• Task statement: Where the string "enthalpy" shows up in a line of the records, copy that line.
================================
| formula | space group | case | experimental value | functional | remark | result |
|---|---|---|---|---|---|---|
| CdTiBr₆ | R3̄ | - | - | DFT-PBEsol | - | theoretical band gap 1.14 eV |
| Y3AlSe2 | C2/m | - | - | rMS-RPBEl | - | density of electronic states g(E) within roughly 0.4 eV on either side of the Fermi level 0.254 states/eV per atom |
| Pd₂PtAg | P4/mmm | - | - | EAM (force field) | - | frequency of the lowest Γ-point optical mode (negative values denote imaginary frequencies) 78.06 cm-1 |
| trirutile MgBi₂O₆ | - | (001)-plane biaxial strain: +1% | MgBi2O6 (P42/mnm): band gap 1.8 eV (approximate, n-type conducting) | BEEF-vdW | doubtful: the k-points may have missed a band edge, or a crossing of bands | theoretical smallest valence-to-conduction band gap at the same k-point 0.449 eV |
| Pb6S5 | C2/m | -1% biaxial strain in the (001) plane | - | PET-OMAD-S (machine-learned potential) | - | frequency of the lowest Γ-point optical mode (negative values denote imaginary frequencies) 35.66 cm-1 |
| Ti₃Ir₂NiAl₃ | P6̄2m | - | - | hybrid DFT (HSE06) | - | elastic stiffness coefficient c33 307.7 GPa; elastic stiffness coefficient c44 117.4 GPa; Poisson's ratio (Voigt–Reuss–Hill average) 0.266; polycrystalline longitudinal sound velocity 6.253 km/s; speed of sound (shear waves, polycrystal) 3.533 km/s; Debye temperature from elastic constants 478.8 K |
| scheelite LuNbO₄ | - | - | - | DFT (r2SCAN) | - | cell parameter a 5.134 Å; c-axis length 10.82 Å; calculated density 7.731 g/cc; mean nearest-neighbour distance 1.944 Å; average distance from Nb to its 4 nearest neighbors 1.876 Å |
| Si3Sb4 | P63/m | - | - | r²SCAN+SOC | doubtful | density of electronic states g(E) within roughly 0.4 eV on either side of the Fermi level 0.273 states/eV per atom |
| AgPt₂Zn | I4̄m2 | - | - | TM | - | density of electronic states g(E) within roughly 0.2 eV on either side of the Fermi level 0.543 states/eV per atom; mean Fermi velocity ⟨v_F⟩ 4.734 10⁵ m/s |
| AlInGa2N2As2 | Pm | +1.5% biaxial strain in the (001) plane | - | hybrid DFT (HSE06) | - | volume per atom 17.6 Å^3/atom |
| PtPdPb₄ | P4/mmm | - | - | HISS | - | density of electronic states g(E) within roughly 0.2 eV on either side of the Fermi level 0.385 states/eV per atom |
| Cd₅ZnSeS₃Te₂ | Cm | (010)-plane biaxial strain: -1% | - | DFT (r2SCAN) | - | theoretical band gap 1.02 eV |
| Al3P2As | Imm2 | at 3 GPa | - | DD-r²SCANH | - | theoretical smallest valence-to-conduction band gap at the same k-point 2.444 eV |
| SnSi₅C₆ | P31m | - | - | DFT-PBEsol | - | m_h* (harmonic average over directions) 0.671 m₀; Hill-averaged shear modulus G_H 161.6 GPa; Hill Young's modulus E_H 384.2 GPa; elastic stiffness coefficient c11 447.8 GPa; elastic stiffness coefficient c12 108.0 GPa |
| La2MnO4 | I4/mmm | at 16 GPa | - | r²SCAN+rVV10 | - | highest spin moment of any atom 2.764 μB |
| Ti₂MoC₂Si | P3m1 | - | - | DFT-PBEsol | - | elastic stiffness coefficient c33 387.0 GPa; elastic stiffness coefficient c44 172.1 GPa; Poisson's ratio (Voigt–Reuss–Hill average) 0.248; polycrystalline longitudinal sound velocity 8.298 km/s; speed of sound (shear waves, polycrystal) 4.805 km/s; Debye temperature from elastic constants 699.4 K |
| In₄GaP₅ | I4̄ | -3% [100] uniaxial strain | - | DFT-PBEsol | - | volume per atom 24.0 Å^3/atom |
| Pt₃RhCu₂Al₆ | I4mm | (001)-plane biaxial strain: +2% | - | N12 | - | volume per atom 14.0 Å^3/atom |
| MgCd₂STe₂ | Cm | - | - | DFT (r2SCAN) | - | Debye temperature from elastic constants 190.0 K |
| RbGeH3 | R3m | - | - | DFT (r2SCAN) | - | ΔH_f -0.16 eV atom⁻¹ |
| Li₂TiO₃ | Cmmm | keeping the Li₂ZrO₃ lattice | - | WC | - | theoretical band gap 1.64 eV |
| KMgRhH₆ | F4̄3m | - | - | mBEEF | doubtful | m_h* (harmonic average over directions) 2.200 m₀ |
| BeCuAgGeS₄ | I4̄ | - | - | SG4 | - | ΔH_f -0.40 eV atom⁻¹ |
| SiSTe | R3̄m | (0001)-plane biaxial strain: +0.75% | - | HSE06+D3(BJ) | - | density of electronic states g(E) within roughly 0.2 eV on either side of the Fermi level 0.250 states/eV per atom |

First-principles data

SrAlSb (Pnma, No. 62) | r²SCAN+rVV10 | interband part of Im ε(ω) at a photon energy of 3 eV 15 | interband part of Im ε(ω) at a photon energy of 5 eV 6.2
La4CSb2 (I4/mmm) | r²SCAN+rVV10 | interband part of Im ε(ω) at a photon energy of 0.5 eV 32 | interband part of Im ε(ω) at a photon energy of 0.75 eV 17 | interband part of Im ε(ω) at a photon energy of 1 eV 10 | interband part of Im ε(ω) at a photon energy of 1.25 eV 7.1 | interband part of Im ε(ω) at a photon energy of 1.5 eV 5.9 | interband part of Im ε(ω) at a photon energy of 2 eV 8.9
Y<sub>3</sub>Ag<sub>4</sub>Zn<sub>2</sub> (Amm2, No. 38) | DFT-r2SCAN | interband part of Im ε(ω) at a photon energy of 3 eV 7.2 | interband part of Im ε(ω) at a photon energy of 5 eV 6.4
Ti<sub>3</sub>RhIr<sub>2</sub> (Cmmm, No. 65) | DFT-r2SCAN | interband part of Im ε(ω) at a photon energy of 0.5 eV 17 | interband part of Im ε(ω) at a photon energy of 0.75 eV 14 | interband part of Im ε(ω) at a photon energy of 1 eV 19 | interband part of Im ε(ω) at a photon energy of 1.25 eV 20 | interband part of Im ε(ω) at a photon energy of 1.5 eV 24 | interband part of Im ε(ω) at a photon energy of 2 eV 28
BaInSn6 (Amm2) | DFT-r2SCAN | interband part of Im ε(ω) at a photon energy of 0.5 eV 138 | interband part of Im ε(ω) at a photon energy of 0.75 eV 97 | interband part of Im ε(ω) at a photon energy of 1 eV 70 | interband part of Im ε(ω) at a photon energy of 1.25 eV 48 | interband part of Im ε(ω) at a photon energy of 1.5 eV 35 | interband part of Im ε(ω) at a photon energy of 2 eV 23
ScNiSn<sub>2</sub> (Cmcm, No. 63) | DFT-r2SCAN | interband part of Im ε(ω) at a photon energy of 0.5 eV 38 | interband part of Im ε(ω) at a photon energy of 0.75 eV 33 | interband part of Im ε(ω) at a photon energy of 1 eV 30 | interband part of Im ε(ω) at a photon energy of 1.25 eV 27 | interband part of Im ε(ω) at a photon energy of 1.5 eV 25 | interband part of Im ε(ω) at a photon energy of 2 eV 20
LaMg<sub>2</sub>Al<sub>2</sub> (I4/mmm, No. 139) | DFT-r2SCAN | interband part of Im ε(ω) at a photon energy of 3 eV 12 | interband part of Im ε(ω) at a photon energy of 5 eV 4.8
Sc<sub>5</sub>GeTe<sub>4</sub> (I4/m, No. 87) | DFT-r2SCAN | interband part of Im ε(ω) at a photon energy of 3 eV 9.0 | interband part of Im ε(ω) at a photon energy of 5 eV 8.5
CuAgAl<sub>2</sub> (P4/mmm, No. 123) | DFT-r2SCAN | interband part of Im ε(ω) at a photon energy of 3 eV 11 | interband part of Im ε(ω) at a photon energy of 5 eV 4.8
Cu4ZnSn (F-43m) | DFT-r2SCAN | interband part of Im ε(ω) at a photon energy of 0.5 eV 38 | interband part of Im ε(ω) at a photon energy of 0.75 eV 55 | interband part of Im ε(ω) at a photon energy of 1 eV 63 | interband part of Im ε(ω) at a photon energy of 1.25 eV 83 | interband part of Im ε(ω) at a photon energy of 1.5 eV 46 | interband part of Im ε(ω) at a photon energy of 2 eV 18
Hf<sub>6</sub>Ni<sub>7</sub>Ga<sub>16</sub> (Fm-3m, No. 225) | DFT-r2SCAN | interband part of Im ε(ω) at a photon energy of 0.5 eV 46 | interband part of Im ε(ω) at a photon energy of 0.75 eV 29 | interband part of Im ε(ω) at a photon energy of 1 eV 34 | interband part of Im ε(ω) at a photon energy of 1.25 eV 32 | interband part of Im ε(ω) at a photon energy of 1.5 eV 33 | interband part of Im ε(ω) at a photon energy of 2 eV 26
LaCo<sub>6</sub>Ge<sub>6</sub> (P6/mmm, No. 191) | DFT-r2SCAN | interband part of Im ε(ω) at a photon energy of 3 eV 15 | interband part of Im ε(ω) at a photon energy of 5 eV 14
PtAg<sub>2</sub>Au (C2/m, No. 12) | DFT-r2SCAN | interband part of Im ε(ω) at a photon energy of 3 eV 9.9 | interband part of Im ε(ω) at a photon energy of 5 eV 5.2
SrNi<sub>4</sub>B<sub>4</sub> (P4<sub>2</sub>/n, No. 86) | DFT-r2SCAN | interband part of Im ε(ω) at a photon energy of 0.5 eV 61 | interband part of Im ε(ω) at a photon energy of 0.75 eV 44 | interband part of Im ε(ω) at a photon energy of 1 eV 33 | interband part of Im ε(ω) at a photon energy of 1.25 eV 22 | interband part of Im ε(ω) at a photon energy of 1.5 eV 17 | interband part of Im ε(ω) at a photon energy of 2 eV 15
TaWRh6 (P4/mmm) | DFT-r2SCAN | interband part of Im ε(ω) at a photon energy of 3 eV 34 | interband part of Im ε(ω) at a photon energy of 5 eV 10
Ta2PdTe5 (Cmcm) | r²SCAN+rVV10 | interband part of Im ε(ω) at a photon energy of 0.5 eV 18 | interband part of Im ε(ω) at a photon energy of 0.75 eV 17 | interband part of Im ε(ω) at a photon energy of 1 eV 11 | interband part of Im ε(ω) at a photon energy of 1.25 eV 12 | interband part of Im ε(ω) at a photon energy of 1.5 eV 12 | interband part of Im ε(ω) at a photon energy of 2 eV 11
================================
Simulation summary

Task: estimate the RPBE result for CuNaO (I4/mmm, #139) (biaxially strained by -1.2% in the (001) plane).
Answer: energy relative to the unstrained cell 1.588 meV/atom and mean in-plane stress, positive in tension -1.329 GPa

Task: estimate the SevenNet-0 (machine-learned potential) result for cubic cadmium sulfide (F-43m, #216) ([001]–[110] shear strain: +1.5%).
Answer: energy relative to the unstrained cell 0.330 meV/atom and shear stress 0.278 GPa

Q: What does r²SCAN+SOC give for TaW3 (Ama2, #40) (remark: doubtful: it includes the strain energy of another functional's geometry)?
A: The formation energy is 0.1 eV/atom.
================================
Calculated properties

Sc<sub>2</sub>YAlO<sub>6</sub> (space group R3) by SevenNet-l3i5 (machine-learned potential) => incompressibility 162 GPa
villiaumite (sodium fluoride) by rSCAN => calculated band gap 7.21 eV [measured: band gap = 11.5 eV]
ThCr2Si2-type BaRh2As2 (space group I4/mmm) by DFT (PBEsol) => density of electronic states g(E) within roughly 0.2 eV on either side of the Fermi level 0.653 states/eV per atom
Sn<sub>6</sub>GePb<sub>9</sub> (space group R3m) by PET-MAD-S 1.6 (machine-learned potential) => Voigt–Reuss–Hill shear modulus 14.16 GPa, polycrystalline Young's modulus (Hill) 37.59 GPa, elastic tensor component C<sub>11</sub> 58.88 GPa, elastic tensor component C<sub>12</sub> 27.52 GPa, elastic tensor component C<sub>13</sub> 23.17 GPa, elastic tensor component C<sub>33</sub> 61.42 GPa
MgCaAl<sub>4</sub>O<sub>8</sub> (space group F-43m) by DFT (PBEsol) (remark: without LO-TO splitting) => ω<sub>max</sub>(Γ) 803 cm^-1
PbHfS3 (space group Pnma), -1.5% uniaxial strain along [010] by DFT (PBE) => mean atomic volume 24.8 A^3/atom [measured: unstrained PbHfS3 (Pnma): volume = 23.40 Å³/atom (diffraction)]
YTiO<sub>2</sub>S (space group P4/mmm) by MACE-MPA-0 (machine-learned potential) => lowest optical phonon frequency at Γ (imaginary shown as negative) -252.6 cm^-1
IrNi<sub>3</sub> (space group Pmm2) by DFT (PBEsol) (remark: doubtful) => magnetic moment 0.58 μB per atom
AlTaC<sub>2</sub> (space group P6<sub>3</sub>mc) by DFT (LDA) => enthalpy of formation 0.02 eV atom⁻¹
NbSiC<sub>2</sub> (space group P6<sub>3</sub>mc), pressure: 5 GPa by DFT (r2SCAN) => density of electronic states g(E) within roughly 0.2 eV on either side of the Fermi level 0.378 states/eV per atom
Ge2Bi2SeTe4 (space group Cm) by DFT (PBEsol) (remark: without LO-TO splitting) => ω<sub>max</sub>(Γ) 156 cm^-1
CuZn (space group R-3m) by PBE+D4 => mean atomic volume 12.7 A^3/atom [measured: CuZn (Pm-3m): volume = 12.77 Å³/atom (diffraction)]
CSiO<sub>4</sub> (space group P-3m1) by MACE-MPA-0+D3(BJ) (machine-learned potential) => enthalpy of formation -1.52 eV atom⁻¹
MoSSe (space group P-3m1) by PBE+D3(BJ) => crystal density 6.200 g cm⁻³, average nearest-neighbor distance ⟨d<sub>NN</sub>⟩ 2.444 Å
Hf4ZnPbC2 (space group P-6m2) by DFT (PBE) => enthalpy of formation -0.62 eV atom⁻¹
================================
• Response below:
AlTaC<sub>2</sub> (space group P6<sub>3</sub>mc) by DFT (LDA) => enthalpy of formation 0.02 eV atom⁻¹
CSiO<sub>4</sub> (space group P-3m1) by MACE-MPA-0+D3(BJ) (machine-learned potential) => enthalpy of formation -1.52 eV atom⁻¹
Hf4ZnPbC2 (space group P-6m2) by DFT (PBE) => enthalpy of formation -0.62 eV atom⁻¹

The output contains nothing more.